Required action
The material below contains a line with "ReMoS2Te2 & Imm2, orthorhombic" and a line with "(100)-oriented La5Ga2 surface". Copy exactly those two lines and all lines between them.

----

Computed values

rev-vdW-DF2 run on Bi2Pd [I4/mmm] finished: N(E) within ~0.2 eV of E_F = 0.413 states/eV per atom, average v_F = 8.590 10⁵ m/s
rev-vdW-DF2 run on Ge4OS3 [Pm], -2.4% uniaxial strain along [010], other dimensions held finished: computed band gap = 0.74 eV
Stillinger-Weber (force field) run on Cd7HgS6Te2 [P3m1] finished: average volume per atom = 26.9 Å³/atom
PBE run on HfMn [P-6m2] finished: N(E) within ~0.4 eV of E_F = 1.056 states/eV per atom, maximum local spin moment = 2.973 Bohr magnetons
PBE run on KCoF3 [P4/mmm] finished: average volume per atom = 13.8 Å³/atom; vs measured: KCoF3 (Pm-3m): volume = 13.49 Å³/atom (diffraction)
HSE06@PBE run on ZrAl6SrO12 [C2], -2% biaxial strain in the (100) plane finished: computed band gap = 5.59 eV
EAM (force field) run on CuNiCo [P3m1] finished: bulk modulus = 155 GPa
PBEsol run on rutile FeF2 [P4_2/mnm] finished: maximum local spin moment = 3.487 Bohr magnetons; vs measured: ordered moment = 3.93 μB (rutile, single crystal, for Fe, high-energy nonresonant magnetic x-ray diffraction)
GW (G0W0@PBE) run on ScNbO4 [P-4m2], at 2 GPa finished: computed band gap = 2.91 eV; vs measured: ScNbO4 (monoclinic wolframite-type, P2/c) at ambient pressure: band gap = 4.8 eV (powder, UV-vis diffuse reflectance)
r2SCAN+D3(BJ) run on RuO4 [C2/c], +1.5% biaxial strain in the (100) plane finished: m_e* = 2.44 mₑ
PET-OMat-S (machine-learned potential) run on rock-salt SiC [Fm-3m] finished: ΔE relative to R3m = 753.0 meV per atom
PBE run on spinel Co3Se4 [Fd-3m] finished: N(E) within ~0.4 eV of E_F = 0.698 states/eV per atom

First-principles data

Calculations on InGa2Al (P4/mmm) with r2SCAN yield a DOS at the Fermi level of 0.41 per eV per atom. Calculations on HfPdAl (P-62c) with r2SCAN yield a magnitude of e²qQ/h at the Al site of 3.79 MHz and an Al NQR frequency ν_NQR (highest line) of 1.07 MHz. Calculations on Ag2Zn3 (C2/m, monoclinic) with r2SCAN yield an imaginary part of the interband dielectric function at 0.5 eV of 64, an imaginary part of the interband dielectric function at 0.75 eV of 28, an imaginary part of the interband dielectric function at 1 eV of 22, an imaginary part of the interband dielectric function at 1.25 eV of 19, an imaginary part of the interband dielectric function at 1.5 eV of 15 and an imaginary part of the interband dielectric function at 2 eV of 16. Calculations on ScInCrCl6 (C2, monoclinic) with HSE06 yield a calculated band gap of 3.03 eV. Calculations on C2H8Cl2MnN4O2 (Iba2, orthorhombic) with HSE06 yield a calculated band gap of 5.66 eV. With r2SCAN, we obtain for Cu3Co3Te8 (R-3m, rhombohedral) a Drude plasma frequency of 3.13 eV, an rms electron group velocity at EF of 4.65 ×10⁵ m/s, a ρ0 × λ of 24.6 ×10⁻¹⁶ Ω m², a smallest intraband plasma frequency of 3.05 eV, a highest plasma frequency ωp in any direction of 3.18 eV and a figure of merit ρλ along the optimal transport axis of 23.0 ×10⁻¹⁶ Ω m². Calculations on SrLa3Mn3CrO12 (R3, rhombohedral) with r2SCAN+U shifted to the HSE06 gap yield a no(589 nm) of 1.68 and a refractive index nc at 589 nm of 2.46. With r2SCAN+rVV10, we obtain for C13H10BF2N3 (Cc, monoclinic) an average QTAIM charge of C of 0.18 e, an average QTAIM charge of H of 0.13 e, an average QTAIM charge of B of 2.43 e, an average QTAIM charge of N of -1.47 e and an average QTAIM charge of F of -0.86 e.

Simulation summary

We ran r2SCAN+rVV10//rev-vdW-DF2 on the reaction MoH2Cp2* + O* → MoH2(cyclo[CCHCHCHCH])(Cp)* + OH* on Mo(110) (remark: the same calculation in rev-vdW-DF2 missed its lab check; a lower minimum lies just before the saddle; the top lies below the separated reactants or products) and found that its activation energy Ea (reference: reactants adsorbed separately) is -0.10 eV. We ran optB88-vdW//rev-vdW-DF2 on the step Ir(CH2CHCH2)* + O* ⟶ CH2CH(CH2)O* + Ir* on the Ir(211) slab (remark: the same calculation in rev-vdW-DF2 missed its lab check; the saddle is only one stage's, and another may be higher; DFT didn't follow the whole path) and found that its activation energy Ea (reference: reactants adsorbed separately) is 2.44 eV. When H2* + I* → HI* + H* on an Al-terminated Al3Ti(110) slab is calculated with RPBE//rev-vdW-DF2, the activation energy Ea (reference: reactants adsorbed separately) is 1.53 eV. We ran optB88-vdW//rev-vdW-DF2 on the reaction tmm* + O* → CH2C(CH)CH2* + OH* on Ru(10-11) (tmm: trimethylenemethane) (remark: the same calculation in rev-vdW-DF2 missed its lab check) and found that its activation energy Ea (reference: reactants adsorbed separately) is 1.50 eV. When the reaction AlH(CH3)2Cl* + Rh(CO)2* → Al(CH3)2Cl* + RhH(CO)2* on Al/Rh-terminated RhAl(110) is calculated with rev-vdW-DF2 (remark: this method missed its lab check; a bond is so stretched that an adsorbate may be little more than its pieces; the saddle has no imaginary mode on a rigid slab; the barrier may be far too high, as the path may not begin at the reactant's lowest pose), the activation energy Ea (reference: reactants adsorbed separately) is 0.93 eV. We ran rev-vdW-DF2 on the surface step CH2CCHCH* + O* → CHCHCCH* + OH* on the (111) face of rhodium (remark: this method missed its lab check) and found that its activation energy Ea (reference: reactants adsorbed separately) is 1.44 eV. We ran rev-vdW-DF2 on the surface step CHCHCHO* + O* → CCHCHO* + OH* on the (111) face of copper (remark: this method missed its lab check) and found that its activation energy Ea (reference: reactants adsorbed separately) is 0.95 eV.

Computed values

- reduced-density amorphous InGaZnO₄ (ρ = 5.24 g cm⁻³), O atom (bonded to 1 In, 1 Ga and 1 Zn at 1.82 to 2.07 Å), quenched sample no. 4, free of defects: r2SCAN (remark: such values missed their lab check; a learned potential made the glass) ¹⁷O NMR quadrupolar coupling parameter C_Q 5.49 MHz, asymmetry parameter η of the electric field gradient tensor 0.35
- amorphous oxide with a metal composition of In:Ga:Zn = 1:1:4, O atom (bonded to 2 In and 2 Zn; 2.73 Å from the defect) at interstitial H (charge -1; as H on metal; nearest metals Zn at 1.6 Å, Zn at 2.0 Å, Zn at 2.5 Å, Zn at 2.7 Å and Zn at 3.1 Å): HSE06 on r²SCAN geometries (remark: such values missed their lab check; a learned potential made the glass; usually not the lowest form at this charge) ¹⁷O NMR quadrupolar coupling parameter C_Q -2.24 MHz
- amorphous oxide with a metal composition of In:Ga:Zn = 2:1:1, O atom (bonded to 1 In, 1 Ga and 1 Zn at 1.84 to 2.07 Å), quenched sample no. 1, free of defects: r2SCAN (remark: such values missed their lab check; a learned potential made the glass) ¹⁷O NMR quadrupolar coupling parameter C_Q 4.94 MHz, asymmetry parameter η of the electric field gradient tensor 0.69
- amorphous oxide with a metal composition of In:Ga:Zn = 3:1:2, O atom (bonded to 3 In and 1 Zn at 2.05 to 2.40 Å), quenched sample no. 2, free of defects: HSE06 on r²SCAN geometries (remark: such values missed their lab check; a learned potential made the glass) ¹⁷O NMR quadrupolar coupling parameter C_Q 4.43 MHz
Computed values

Ni3Fe in I4/mmm was studied in MS1 (remark: doubtful: the average over energy may be far from the value at the Fermi level itself, and can even change the other way), where its average DOS within approximately ±0.2 eV of the Fermi level equals 0.723 states/eV per atom. Within AM05, CuGeF4 in C2/c is found to have a largest atomic spin magnetic moment of 0.653 Bohr magnetons. Within optB88-vdW, trigonal YHBrI in P-3m1, #164 is found to have a V/N of 24 A^3/atom. CdMgSeTe in R3m was studied in PET-OMat-S+D3(BJ) (machine-learned potential), where its second-order elastic constant C<sub>44</sub> equals 11.08 GPa, its ν (Hill average) equals 0.362, its longitudinal sound velocity v<sub>l</sub> (polycrystalline) equals 3.571 km/s, its S-wave velocity of the polycrystalline material equals 1.658 km/s and its elastic Debye temperature θ<sub>D</sub> equals 178.4 K. As measured, unstrained CdGa2S2Se2 (phase not stated) has a band gap of 2.67 eV (300 K, direct, absorption). CdGa2S2Se2 in P1 (on the lattice of MnGa2S2Se2) was studied in LDA+U, where its calculated band-gap energy equals 1.6 eV. tetragonal Lu<sub>2</sub>GeTe in I-42d, #122 was studied in r²SCAN, where its V/N equals 35 A^3/atom. rhombohedral GeSn<sub>8</sub>C in R3m, #160 (at p = 1.5 GPa) was studied in PET-OMat-S (machine-learned potential), where its V/N equals 30 A^3/atom. Within mBEEF, KAlSiO4 in I-4 (-1.5% biaxial strain in the (001) plane, other dimensions held) is found to have a calculated band-gap energy of 5.6 eV. Within PBEsol, monoclinic Li<sub>2</sub>CoCrO<sub>4</sub> in C2/m, #12 (remark: doubtful) is found to have a CBM effective mass of 1.48 m0. ZrSnPtSe6 in P3m1 (+3% biaxial strain in the (0001) plane) was studied in HSE06+D3, where its calculated minimum direct band gap equals 1.234 eV, its strain energy per atom equals 20.13 meV/atom and its half-trace of the in-plane stress tensor (compression negative) equals 4.167 GPa. trigonal Ba<sub>5</sub>V<sub>5</sub>O<sub>14</sub> in P-3m1, #164 (at p = 8 GPa) was studied in r²SCAN, where its V/N equals 14 A^3/atom. Within AM05, tetragonal BaBiSe<sub>2</sub>F in P4/nmm, #129 (+1% axial strain in the [110] direction) (remark: doubtful) is found to have a directionally averaged hole effective mass (harmonic mean) of 1.832 m0. InSbO2 in R-3m was studied in PBEsol, where its calculated band-gap energy equals 0.0 eV. Within PBEsol, cubic Ti<sub>7</sub>AlN<sub>2</sub> in Fm-3m, #225 (remark: without LO-TO splitting) is found to have a top zone-centre optical mode of 642 cm-1. Li5PS4Cl2 in Amm2 was studied in PET-OMAD-S (machine-learned potential), where its V/N equals 18 A^3/atom. Cs2SrSnGeTe4 in Cm (on the lattice of Cs2SrSnGeSe4) was studied in r²SCAN, where its directionally averaged hole effective mass (harmonic mean) equals 0.430 m0.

Simulation summary

With r2SCAN, we obtain for villiaumite (FNa) ((111) plane strained biaxially by -2%) a calculated minimum direct energy gap of 7.071 eV. Measurements on unstrained FNa (Fm-3m) find a band gap of 11.5 eV.
With r2SCAN, we obtain for NbTa5 [#10] an electronic density of states near the Fermi level (within about 0.2 eV) of 1.245 states/eV per atom.
With PBE, we obtain for Pb2AlNbO6 [P4/mmm] (+2% biaxial strain in the (001) plane, other dimensions held) a calculated Eg of 0.95 eV.
With PBE, we obtain for Mg3O4Zn [#156] a unit-cell parameter a of 3.277 angstrom, a c-axis lattice parameter of 10.53 angstrom, a calculated density of 3.429 g/cm3, a mean distance to the closest neighbouring atom of 1.992 angstrom and a shortest Zn–X distance (X any atom) of 2.009 angstrom.
With LDA, we obtain for Ge2Sc2Te5 [#164] a calculated minimum direct energy gap of 0.834 eV.
With r2SCAN, we obtain for Mo3N4Zr [#164] (at p = 9 GPa) a volumetric change of -2.598 %.
Calculations on Cd2MnS2Se [P3m1] with SevenNet-l3i5 (machine-learned potential) (remark: not the ground state) yield a bulk modulus K of 53 GPa.
With PBE, we obtain for 2H delafossite CuGaO2 ((0001) in-plane biaxial strain of -1.5%, no out-of-plane cell relaxation) (remark: without LO-TO splitting) a maximum zone-center phonon frequency (no LO-TO splitting) of 737 cm⁻¹. Experiment gives unstrained CuGaO2 (rhombohedral delafossite, R-3m) a highest zone-centre phonon of 729 cm⁻¹ (Raman spectroscopy).
With HSE06@PBE, we obtain for MgOSSr [#160] (at p = 4 GPa) a calculated Eg of 3.44 eV.
Calculations on Al2O8TaV [#3] with PBEsol yield a formation energy from the elements of -2.84 eV per atom.
Calculations on trirutile-type MgO6Ta2 (+3.6% uniaxial deformation along [001], cell otherwise fixed) with PET-MAD-S 1.6 (machine-learned potential) yield an E(ε) − E(0) of 16.44 meV/atom and a stress along the uniaxial loading direction (positive for tension) of 12.53 GPa.
Calculations on berlinite (AlO4P) (+1.5% axial strain in the [11-20] direction) with PBEsol yield an average lateral strain of -0.214 %.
DFT results

formula, symmetry, method, volume [Å³/atom]
AlRhPdZn, F-43m, r2SCAN+rVV10, 13
AlIn3P3As, No. 8, HISS, 24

{"formula": "diamond cubic Si", "sg": "Fd-3m", "case": "Au on Si's site next to In on Si's site, charge -2", "xc": "r²SCAN", "remark": "such values missed their lab check; one k-point can split like atoms by about 0.3 eV; the frozen core may make Si's shifts 10 to 20% too large", "initial-state contribution to the Si 2p XPS binding-energy shift from the pristine crystal, averaged over 3 atoms 4.6 Å from the defect centre [eV]": -0.51, "initial-state contribution to the Si 2p XPS binding-energy shift from the pristine crystal, averaged over 3 atoms 5.1 Å from the defect centre [eV]": -0.36}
Simulation summary

Compound & Symmetry & System & measured & Theory & Result \\
\hline
MoHfN2 & P-3m1, trigonal & - & - & AM05 & density of states within about 0.2 eV of the Fermi energy 0.318 states/eV per atom \\
Pd4Se & P-42_1c, tetragonal & (001) biaxial strain, ε∥ = +1%, ε⊥ = 0 & - & LAK & density of states within about 0.2 eV of the Fermi energy 0.470 states/eV per atom \\
CuScS2 & P3m1, trigonal & - & smallest direct gap = 2.3 eV (optical absorption) & r2SCANh & theoretical minimum vertical band gap 2.476 eV \\
SnPbO2 & Cmc2_1, orthorhombic & external pressure of 1.5 GPa & - & LDA & volume per atom 16 A^3/atom \\
ReMoS2Te2 & Imm2, orthorhombic & +2% (001) biaxial strain & - & PET-OMAD-S (machine-learned potential) & E(ε) − E(0) 4.523 meV/atom; average in-plane normal stress (+ tensile, − compressive) 1.504 GPa \\
ordered In0.75Ga0.25P & Cm, monoclinic & - & - & r2SCAN & hole effective mass (harmonic mean over directions) 0.208 m_0 \\
InAl5N6 & P4/mmm, tetragonal & - & - & PBEsol & volume per atom 9 A^3/atom \\
ZnCdMg2O4 & Pm, monoclinic & +2% (001) biaxial strain & - & PBEsol & E(ε) − E(0) 4.615 meV/atom; average in-plane normal stress (+ tensile, − compressive) 3.025 GPa \\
Formula & Space group & Case & Method & Remark & Result \\
\hline
Ti4CrAlN2 & P-6m2, no. 187 & neutral aluminum-site vacancy (V_Al), 32-atom cell, from the pure elements & LDA & doubtful: it includes the strain energy of another functional's geometry & formation energy 3.68 eV \\
(100)-oriented La5Ga2 surface & Ibam, no. 72 & 7.9 Å film & HSE12s & - & calculated band gap 0.00 eV \\
CuIn2Sn2 & C2/c & (110) surface, 11.2 Å film & PET-OMAD-S (machine-learned potential) & - & surface energy 0.53 J/m² \\
TiRhCuSn & F-43m, no. 216 & - & HSE & doubtful: it includes the strain energy of another functional's geometry & formation energy -0.61 eV per atom \\
Au5Cu3 & P4/mmm, no. 123 & silver replacing copper (Ag_Cu) (site 1 of 2), 8.33% Ag & GGA-PBEsol & - & density of states within about 0.4 eV of the Fermi level 0.290 states/eV per atom \\
zinc diarsenide & I4122, no. 98 & neutral arsenic on the zinc site (As_Zn), 24-atom cell, Zn-rich & GGA-PBEsol & doubtful & formation energy 1.77 eV \\
(10-11)-oriented HfPt2O6 surface & P-31m, no. 162 & 12.5 Å film & HISS & doubtful: it includes the strain energy of another functional's geometry & surface energy 1.73 J/m² \\
CaIn2Ge2 & P-3m1, no. 164 & sodium replacing calcium (Na_Ca), 1 in 6 & HSE & - & substitution energy 1.41 eV \\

Calculated properties

When Ni3In (Pm-3m) (-2.4% uniaxial strain along [001]) is calculated with HSE, the magnetization M is 0.36 Bohr magnetons per atom.

When CsVSSe₂ (P1̄) is calculated with HSE, the magnetization M is 0.20 Bohr magnetons per atom.

When Mn₂BiSe (C2/m) is calculated with DFT-LDA, the magnetization M is 2.18 Bohr magnetons per atom.

We ran AM05 on B2 TiCo (remark: doubtful: the run may have ended in a false, metastable or unconverged electronic or spin state) and found that its magnetization M is 0.00 Bohr magnetons per atom.

We ran r²SCAN on NbMnGa (I4mm) (remark: doubtful: it relaxed to a cell whose proportions differ from the given one's by over 8%) and found that its magnetization M is 0.50 Bohr magnetons per atom.

When VWSe₃Te (P3m1) is calculated with DFT-LDA, the magnetization M is 0.12 Bohr magnetons per atom.

When Fe3Si (Fm-3m) (-3.6% uniaxial strain along [110], other dimensions held) is calculated with GGA-PBEsol, the magnetization M is 1.07 Bohr magnetons per atom. Experiment gives unstrained Fe3Si (Fm-3m) a saturation moment per atom of 1.2 μB (saturation magnetization).

When Ag₃CeBi₂ (P3̄m1) is calculated with HSE, the magnetization M is 0.17 Bohr magnetons per atom.

When CuCrO₂ (Cmcm) (P = 4.5 GPa) is calculated with AM05+U, the magnetization M is 0.00 Bohr magnetons per atom.

We ran DFT-LDA on NbFeIr₆ (P6̄m2) (remark: not the ground state) and found that its magnetization M is 0.33 Bohr magnetons per atom.

We ran r2SCAN+rVV10 on MgScCo₃Ni (R3m) and found that its magnetization M is 0.67 Bohr magnetons per atom.

We ran r²SCAN on Ni₃V₂O₈ (P1̄) and found that its magnetization M is 0.31 Bohr magnetons per atom.

We ran GGA-PBEsol on Ni₂PtAu₉ (C2/m) and found that its magnetization M is 0.03 Bohr magnetons per atom.

We ran r²SCAN on Pt8NiPd (P4/m) (+1.6% biaxial strain in the (001) plane, other dimensions held) (remark: doubtful: the run may have ended in a false, metastable or unconverged electronic or spin state) and found that its magnetization M is 0.32 Bohr magnetons per atom.

We ran DFT-LDA on HfZrMoCo (P4mm) and found that its magnetization M is 0.00 Bohr magnetons per atom.

When ScSbNi₂O₆ (R3) ((112̄0) in-plane biaxial strain of -1%) is calculated with vdW-DF2 (remark: not the ground state), the magnetization M is 0.40 Bohr magnetons per atom.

----

Exercise response
ReMoS2Te2 & Imm2, orthorhombic & +2% (001) biaxial strain & - & PET-OMAD-S (machine-learned potential) & E(ε) − E(0) 4.523 meV/atom; average in-plane normal stress (+ tensile, − compressive) 1.504 GPa \\
ordered In0.75Ga0.25P & Cm, monoclinic & - & - & r2SCAN & hole effective mass (harmonic mean over directions) 0.208 m_0 \\
InAl5N6 & P4/mmm, tetragonal & - & - & PBEsol & volume per atom 9 A^3/atom \\
ZnCdMg2O4 & Pm, monoclinic & +2% (001) biaxial strain & - & PBEsol & E(ε) − E(0) 4.615 meV/atom; average in-plane normal stress (+ tensile, − compressive) 3.025 GPa \\
Formula & Space group & Case & Method & Remark & Result \\
\hline
Ti4CrAlN2 & P-6m2, no. 187 & neutral aluminum-site vacancy (V_Al), 32-atom cell, from the pure elements & LDA & doubtful: it includes the strain energy of another functional's geometry & formation energy 3.68 eV \\
(100)-oriented La5Ga2 surface & Ibam, no. 72 & 7.9 Å film & HSE12s & - & calculated band gap 0.00 eV \\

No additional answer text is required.